→ Instructions to follow: Among the entries below, only the lines starting at the one with "28.74 Å³/atom (293" and ending at the one with "13.61 Å³/atom (173", both included, are to be printed exactly.

→ Data for analysis:
((
Simulation summary

r2SCAN meta-GGA predicts that CuC2N8·H2O (C2/c, no. 15) has an elastic constant C11 of 200 GPa, an elastic constant C12 of 72.5 GPa, an elastic constant C13 of 61.9 GPa, an elastic constant C22 of 64.5 GPa, an elastic constant C23 of 40.7 GPa and an elastic constant C33 of 46.0 GPa. r2SCAN meta-GGA predicts that Ir2Cd3H12 (P1, no. 1) has an elastic constant C44 of 7.4 GPa, an elastic constant C55 of 11.7 GPa, an elastic constant C66 of 15.4 GPa, an elastic constant C14 of 9.1 GPa, an elastic constant C15 of 5.3 GPa and an elastic constant C16 of 0.0 GPa. r2SCAN+rVV10 predicts that Ag2Au3S3 (C2) has an elastic constant C46 of 2.6 GPa. r2SCAN meta-GGA gives SrBeF4 (P21/c) an elastic constant C46 of 7.9 GPa. r2SCAN+rVV10 predicts that kaolinite Al2Si2O5(OH)4 has an elastic constant C44 of 8.0 GPa, an elastic constant C55 of 7.8 GPa, an elastic constant C66 of 66.9 GPa, an elastic constant C14 of 4.4 GPa, an elastic constant C15 of -1.6 GPa and an elastic constant C16 of 6.8 GPa. r2SCAN meta-GGA gives Ti3NbMn (C2/m, no. 12) an elastic constant C46 of -6.6 GPa. r2SCAN+rVV10 predicts that La4SnAsTe2 (P2/m, no. 10) has an elastic constant C44 of 49.4 GPa, an elastic constant C55 of 49.0 GPa, an elastic constant C66 of 36.0 GPa, an elastic constant C15 of -21.0 GPa, an elastic constant C25 of 20.6 GPa and an elastic constant C35 of 0.1 GPa. r2SCAN+rVV10 gives Tl2ZnI4 (P2_1, no. 4) an elastic constant C44 of 7.2 GPa, an elastic constant C55 of 9.4 GPa, an elastic constant C66 of 4.8 GPa, an elastic constant C15 of -5.2 GPa, an elastic constant C25 of 0.2 GPa and an elastic constant C35 of 6.3 GPa.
{"formula": "L12 FePt3", "sg": "Pm-3m", "xc": "vdW-DF-cx", "cell volume per atom [Å^3/atom]": 14.4, "lab value": "volume 14.42 Å³/atom (diffraction)"}
{"formula": "bixbyite In2O3", "sg": "Ia-3", "xc": "vdW-DF2", "cell volume per atom [Å^3/atom]": 14.3, "lab value": "volume 12.94 Å³/atom (diffraction)"}
{"formula": "FeNdO3 perovskite", "xc": "r2SCANh", "cell volume per atom [Å^3/atom]": 11.8, "lab value": "volume 11.82 Å³/atom (293 K, diffraction)"}
{"formula": "CsTmCdTe3", "sg": "Cmcm", "xc": "BEEF-vdW", "cell volume per atom [Å^3/atom]": 39.3, "lab value": "volume 36.54 Å³/atom (293 K, diffraction)"}
{"formula": "bcc Nb", "xc": "vdW-DF2", "cell volume per atom [Å^3/atom]": 19.3, "lab value": "volume 18.07 Å³/atom (diffraction)"}
{"formula": "Tm2S3", "sg": "Ia-3", "xc": "DFT-r2SCAN", "cell volume per atom [Å^3/atom]": 24.3, "lab value": "volume 24.35 Å³/atom (diffraction)"}
{"formula": "zincblende CdS", "sg": "F-43m", "xc": "DFT-r2SCAN", "cell volume per atom [Å^3/atom]": 25.4, "lab value": "volume 24.81 Å³/atom (diffraction)"}
{"formula": "hexagonal Laves phase CaMg2", "xc": "PBE+D3", "cell volume per atom [Å^3/atom]": 27.0, "lab value": "volume 28.74 Å³/atom (293 K, diffraction)"}
{"formula": "B4Cr3", "sg": "Immm", "xc": "DFT-HSE06", "cell volume per atom [Å^3/atom]": 8.5, "lab value": "volume 8.20 Å³/atom (diffraction)"}
{"formula": "MgGa2S4", "sg": "C2/c", "xc": "DFT-HSE06", "cell volume per atom [Å^3/atom]": 21.3, "lab value": "volume 20.81 Å³/atom (diffraction)"}
{"formula": "α-quartz-type GaAsO4", "sg": "P3121", "xc": "revPBE+D3", "cell volume per atom [Å^3/atom]": 13.8, "lab value": "volume 13.61 Å³/atom (173 K, diffraction)"}
{"formula": "triclinic S2SbTl", "xc": "DFT-r2SCAN", "cell volume per atom [Å^3/atom]": 27.9, "lab value": "volume 26.66 Å³/atom (diffraction)"}
{"formula": "rock-salt PbSe", "sg": "Fm-3m", "xc": "DFT (LDA)", "cell volume per atom [Å^3/atom]": 27.5, "lab value": "volume 28.67 Å³/atom (298 K, diffraction)"}
{"formula": "full-Heusler MnPd2Sn", "xc": "r2SCAN+D3", "cell volume per atom [Å^3/atom]": 16.0, "lab value": "volume 16.25 Å³/atom (diffraction)"}
{"formula": "Ba2InSbSe5", "sg": "Cmc2_1", "xc": "BEEF-vdW", "cell volume per atom [Å^3/atom]": 31.7, "lab value": "volume 29.56 Å³/atom (153 K, diffraction)"}
{"formula": "BaSn5", "sg": "P6/mmm", "xc": "RPBE", "cell volume per atom [Å^3/atom]": 32.0}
Simulation summary

[RPBE//r2SCAN+rVV10] disordered RuO₂ adlayer on Ru(0001) with surface OH coverage of 3.8 per nm² (model of native RuOx on Ru), full inhibitor layer of aniline (bound by aniline + OH* → C6H6N* + H2O), 1.57 nm² supercell, coverage of 3.8 molecules/nm² (remark: r2SCAN+rVV10 missed its lab check on layers' densities and losses; its electronic state is in doubt; one patch of a glass that a learned potential made; sensitive to the site; the layer with a gap isn't in its best packing): reaction energy for re-adsorption of the most weakly bound molecule = 0.52 eV
[optB88-vdW//r2SCAN+rVV10] amorphous SiO₂ after drying, with exposed, strained Si and a free OH coverage of 1.4 per nm², full inhibitor layer of aniline (bound by aniline → C6H6N* + H*, opening a bond of the surface), 1.45 nm² supercell, coverage of 1.4 molecules/nm² (remark: r2SCAN+rVV10 missed its lab check on layers' densities and losses; one more molecule would fit; one patch of a glass that a learned potential made; sensitive to the site; the layer with a gap isn't in its best packing; the slab has a lower form): reaction energy for re-adsorption of the most weakly bound molecule = -2.94 eV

| compound | space group | method | remark | formation energy [eV per atom] |
|---|---|---|---|---|
| tetragonal NaSnHBr2 | No. 123 | GGA-PBE | - | -0.64 |
| NiAg2Cu4 | I4mm | r²SCAN | doubtful: it includes the strain energy of another functional's geometry | 0.07 |
| orthorhombic LiAgCl2 (lithium silver chloride) | No. 31 | GGA-PBE | - | -1.17 |
| orthorhombic InNa3Se2 (indium sodium selenide) | No. 47 | WC | - | -0.63 |
| HfZrSi2O8 | I-4 | SevenNet-0 (machine-learned potential) | - | -3.10 |
| GeSi5N8 | R-3m | PET-OMat-S (machine-learned potential) | - | -0.81 |
| hexagonal ordered Si0.5Ge0.5 | No. 194 | GGA-PBEsol | - | 0.28 |
| trigonal Ti6O (titanium oxide) | No. 162 | revTPSS | doubtful: it includes the strain energy of another functional's geometry | -0.84 |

Simulation summary

monoclinic Sr3Au2Sn3Pb in #8 / MACE-MPA-0 (machine-learned potential) (remark: doubtful: this method may have relaxed the cell to another structure than the given one) / volume per atom 30.4 A^3/atom
monoclinic Ru2Al3Ga in #5 / DFT (PBEsol) / volume per atom 13.8 A^3/atom
monoclinic InAl3P4 in #8 / PET-OMat-S (machine-learned potential) / volume per atom 22.1 A^3/atom
monoclinic Ba3La3AsP2Se3 in #8 / B3PW91 / volume per atom 32.3 A^3/atom
HfZrW4 in F-43m / HSE12s / volume per atom 18.3 A^3/atom
orthorhombic La2NiSn4 in #38 / PET-OMat-S (machine-learned potential) / volume per atom 26.3 A^3/atom
tetragonal Al4NPAs2 in #121 / DFT (r2SCAN) / volume per atom 18.3 A^3/atom
triclinic Mg4Zn2CoNiF16 in #2 / DFT (r2SCAN) / volume per atom 11.1 A^3/atom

Within DFT-PBEsol, TiCoNiSi6 (I4mm) (at 6 GPa) is found to have a density of states within about 0.2 eV of the Fermi level of 0.324 states/eV per atom. NiPd₂PtGe₄ (#6) (-1.5% uniaxial strain along [100], other dimensions held) was studied in DFT-PBE, where its mean distance to the nearest neighbour equals 2.460 Å, its shortest distance from Pt to its first shell of neighbours equals 2.479 Å and its longest distance from Pt to its first shell of neighbours equals 2.996 Å.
))
→ Exercise answer:
{"formula": "hexagonal Laves phase CaMg2", "xc": "PBE+D3", "cell volume per atom [Å^3/atom]": 27.0, "lab value": "volume 28.74 Å³/atom (293 K, diffraction)"}
{"formula": "B4Cr3", "sg": "Immm", "xc": "DFT-HSE06", "cell volume per atom [Å^3/atom]": 8.5, "lab value": "volume 8.20 Å³/atom (diffraction)"}
{"formula": "MgGa2S4", "sg": "C2/c", "xc": "DFT-HSE06", "cell volume per atom [Å^3/atom]": 21.3, "lab value": "volume 20.81 Å³/atom (diffraction)"}
{"formula": "α-quartz-type GaAsO4", "sg": "P3121", "xc": "revPBE+D3", "cell volume per atom [Å^3/atom]": 13.8, "lab value": "volume 13.61 Å³/atom (173 K, diffraction)"}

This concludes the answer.